By Leo Marchandon
(Reuters) -Telecom towers operator Helios Towers on Thursday reported stronger-than-expected third‑quarter results and launched a $75 million share buyback as part of a new five‑year plan targeting more than $400 million in returns to investors.
Adjusted earnings before interest, taxes, depreciation and amortisation rose 5% year-on-year to $120.1 million, exceeding the $117.8 million forecast in a company‑compiled consensus.
Shares in the British company, which focuses on markets in Africa and the Middle East, surged 18% to a four-year high, the biggest rise on the FTSE mid-cap index. The stock has gained 95% this year.
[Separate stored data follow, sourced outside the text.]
The following values are all machine-learning estimates of the named functional's results, rather than calculations or measurements. Some random noise has been added.

The table lists the estimated HSE06 pair binding energy for the first-neighbour pair formed by Pt occupying one Sn site and a vacancy left by a missing O atom in litharge-type SnO (remark: all defects neutral) as 1.5 eV.
The estimated HSE06 result for the binding energy (drop in energy from two distant neutral defects to one neutral pair) of one C atom in an interstitial position and Hf at an interstitial site in adjacent positions in the 3C-SiC lattice is 2.7 eV.
Property: association energy (energy released on pairing, with all species neutral); system: Hf occupying one Sn site directly beside one Mo atom in place of a host Sn atom in SnO2; estimated HSE06 value: 0.4 eV.
This section concerns the H-on-O substitution in the first coordination shell of S at an interstitial site in GeO2 (P42/mnm), whose pair binding energy (energy of the isolated neutral defects minus that of the neutral pair) in estimated HSE06 is 3.9 eV.
The short answer is that the estimated HSE06 binding energy (neutral pair relative to its separate neutral parts, positive if bound) for SrTiO3 (I4/mcm) containing Sb occupying one Sr site and the Sr monovacancy as nearest neighbours is 3.09 eV.
The estimated HSE06 functional places the defect-defect binding energy for a pair of adjacent defects in bulk 2H-MoS2 comprising an extra B atom between lattice sites and an interstitial Li atom (remark: all defects neutral) at 0.9 eV.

DEMOGRAPHICS SEEN BOOSTING DEMAND
The five-year strategy aims to generate cumulative recurring free cash flow of over $1.3 billion through 2030 and includes dividend payments starting at $25 million in fiscal 2026.
CEO Tom Greenwood told Reuters that Helios would focus exclusively on organic growth in its existing markets, capitalising on regions where mobile penetration remains around 50%, compared with 90% in developed economies.
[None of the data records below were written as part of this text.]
Estimated by a model fitted to DFT

| Crystal | Symmetry | System | Functional | Remark | Result |
|---|---|---|---|---|---|
| ordered ferroelectric HfZrO₄ | - | Mnᵢ diffusion, +2 charge state | estimated HSE06 | - | migration barrier 2.48 eV |
| monoclinic HfO₂ | P2₁/c, no. 14 | interstitial F adjacent to a C substitutional on Hf (Fᵢ–C(Hf)) | estimated HSE06 | shallow levels aren't counted | transition level above valence band (0/-1) 1.38 eV |
| B4 ZnO | - | K dopant on a Zn site adjacent to a Na dopant on a Zn site | ML-predicted HSE06 | shallow levels aren't counted | transition level above valence band (+1/0) 0.14 eV |
| bulk 2H-MoS₂ | - | Alᵢ diffusion, +3 charge state | ML-r2SCAN | - | migration barrier 1.17 eV |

Helios, which constructs and leases telecom towers to local operators, is banking on population growth and digitalisation in Africa and the Middle East to drive demand.
“Eight out of ten people born in the world over the rest of this century will be born in Africa and the Middle East,” Greenwood said. “Population is going to grow by over 50% over the next 25 years,” he added, noting accelerating mobile and data usage across the area.
Greenwood emphasised the resilience of Helios’ infrastructure, which operates in some conflict-affected regions. Helios has not lost one site in 15 years of operations, he said.
Regarding low-Earth-orbit services such as Starlink or Eutelsat, Greenwood said satellite networks complement rather than compete with terrestrial infrastructure.
“The capacity ratio between a LEO satellite and a 5G terrestrial antenna is about 3,000 to one,” he said, adding that satellites were vital for ultra-rural coverage and backhaul for new towers.